Oracle Indexing - What, Where, When?
April 10, 2008
If you are new to databases, or perhaps new to Oracle, you may find the discussion on indexes and indexing strategy complicated. Don't fret. To get started it's fairly straightforward, and as long as you pay attention to the options relevant to day-to-day dba needs, it should remain fairly simple.
Common Usage Indexes
The most common index type is the b-tree index. It is named b-tree after a computer science construct of the same name. Whenever you issue the basic CREATE INDEX statement without further modifications, you're creating a b-tree index. Without going into a lot of depth about b-trees which you can investigate on your own, basically these store the values of the column you have created the index on, and pointers to the actual table data to find the row itself. Keep in mind that also means multiple lookups, one for various nodes and the leaf node of the index, and then the table row itself. That's why Oracle's optimizer will choose in certain circumstances to do full table scans rather than index lookup, because it may actually be faster. Also note that if your index is on more than one column, the leading column is very important. For example if you have a multi-column (called concatenated) index on columns c and d in that order, you can also do a query on column c alone and use that index. In some other cases using Oracle's skip- scan technology, one can do a query on non-leading columns as well. Do a google search on "skip scan index access" for details.
We mentioned that Oracle would choose not to use an index sometimes, if you're reading a lot of rows, or your index is not selective, or you're using a column other than the leading one in a concatenated index. What about if you want to do a case-insensitive search? Something like:
WHERE UPPER(first_name) = 'JOHN'
This won't use an index on first_name. Why? Because Oracle would have to go and apply the UPPER function on ALL values in the index, so it might as well do the full table scan. This was such a common need that Oracle created the function-based index for this purpose.
reverse key indexes
You also may see these indexes, or want to use them from time to time. Consider a column, which includes names like "restaurant A", "restaurant B", "restaurant C" and so on. Perhaps a not very glamorous example, but the point is a column with many unique values but not much variation at the front. Using a reverse-key index would be ideal here, because Oracle will simple REVERSE the string before throwing it into the b-tree. So, the result will be a more balanced, useful, and ultimately fast index.
More Exotic Index Types on Offer
Oracle offers quite a few more sophisticated types of indexes as well. Please note, these should be used after you've fully read the docs as they fill very specific niches.
Have a column, which is not very selective, such as gender? You might consider using a bitmap index on it. That's what they were created for. But also consider what's happening behind the scenes. Generally bitmap indexes become useful when you have a whole bunch of them on different columns so that they can all be used together to be more selective on rows that otherwise you'd need a full table scan for. So one, use them when you can have quite a few on different columns. Secondly, these indexes were designed for data warehouses, so the presumption is data that does not change much. They are not meant for transactional or high update databases. Updates on tables with bitmap indexes are, shall we say, less than efficient.
bitmap join indexes
These indexes take bitmap indexes one step further. They completely take the bitmapped columns out of the table data, and store it in the index. The presumption is that those sets of columns will always be queried together. Again, these are meant for data warehousing databases. The create statement looks like a CREATE BITMAP INDEX except it has a WHERE clause at the end!

■ AIM OF THE TASK
According to the article on Oracle indexing, which type of index is created when the basic CREATE INDEX statement is issued without further modifications?

■ DATA EXTRACT
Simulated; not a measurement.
{"formula": "Ni4Ta2O9", "space_group": "P-3c1", "property": "refractive index and optical absorption", "method": {"name": "r²SCAN+U by independent particles, moved to HSE06's gap, without excitons, local fields, phonons or spin–orbit coupling", "program": "dft", "known_error": "We have no test on magnets, and in our tests on 54 other crystals with direct gaps over 1.2 eV, it missed the refractive index measured below the gap by 3% on average."}, "notes": ["In a magnet one shift for all transitions is crude, and those within an ion's own shell, which colour many such crystals, are missing.", "Spin–orbit coupling, which is left out, narrows the band gap by an estimated 0.07 eV, and may move the onsets by as much.", "The onsets share the error of HSE06's gap. In our tests on 44 magnetic insulators of 3d metals, HSE06 missed the measured gap, mostly an edge of absorption, by 0.7 eV on average, and was usually too wide.", "Coordinates of k are in the reciprocal axes of the conventional cell.", "The remaining notes are on the crystal's structure and ground state.", "In our tests on oxides of divalent Mn or Ni, the gap in r²SCAN with a U was mostly too narrow, by up to 1.8 eV.", "r²SCAN+U can choose the wrong magnetic order, or give one to a crystal that really has none."], "structure": {"cell": {"a": 5.105, "c": 14.093}, "sites": [["Ni", "4d", "1/3", "2/3", 0.0121], ["Ni", "4d", "1/3", "2/3", 0.3139], ["Ta", "4c", 0, 0, 0.1433], ["O", "6f", 0.2907, 0, 0.25], ["O", "12g", 0.0228, 0.3458, 0.9161]], "relaxed_in": "r²SCAN+U (U = 2.4 eV on Ni)", "starting_structure": "a calculated one from the Alexandria database"}, "values": {"refractive_index_at_long_wavelengths": 2.12, "electronic_permittivity": 4.48, "refractive_index_at_589_nm": 2.17, "refractive_index_at_589_nm_by_polarisation": {"across c": 2.19, "along c": 2.13}, "birefringence_at_long_wavelengths": 0.051, "birefringence_at_589_nm": 0.056, "abbe_number": 31, "onset_of_direct_absorption_at_1_per_μm_eV": 4.76, "onset_above_band_gap_eV": 0.1, "onset_of_direct_absorption_at_10_per_μm_eV": 4.97, "direct_absorption_at_589_nm_per_μm": 0, "efficiency_of_an_ideal_solar_cell_0.5_μm_thick_by_direct_absorption_percent": 0.0}, "ground_state": {"method": "r²SCAN+U", "program": "dft", "energy_above_hull_meV_per_atom": 17, "magnetic_order": "antiferromagnetic"}, "notes_on_the_results": {"notes": ["Every transition is moved up by 1.10 eV, which makes the least direct gap 4.76 eV, as in HSE06. The band gap in HSE06 is 4.67 eV, and without phonons nothing is absorbed between the two.", "The transition across r²SCAN+U's least direct gap, at a point near k = (0.37, 0.25, 0), is weak: its Kane energy 2|p|²/m is 0.09 eV, as a mean over polarisations (0.13 across c and 0.00 along c). The first transition at that point whose mean Kane energy is 1 eV or more lies 1.83 eV higher.", "The polarisations' onsets lie close together: their spread, from where one reaches 1 per μm to where all do, is 0.01 eV.", "Up to 12 eV, the mean ε₂, smoothed by 0.1 eV, has peaks of 3.0 at 5.4 eV, 5.6 at 6.7 eV and 4.2 at 10.6 eV."]}, "run_times": {"this_property": ["HSE06 single point with band energies (30 atoms, 36 k-points, bands at 4 k-points, spin-polarised): 3.3 min on 16 vCPUs (AMD EPYC).", "r²SCAN+U single point with independent-particle optics, 2 runs (30 atoms, 144 k-points, spin-polarised): 19 min (1 k-point for the optics, 107 empty bands) and 66 min (136 empty bands, k·p interpolation between the k-points) on 4 vCPUs.", "Together these used 6.5 vCPU-hours."]}}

■ ANSWER TO THE PROBLEM
A b-tree index.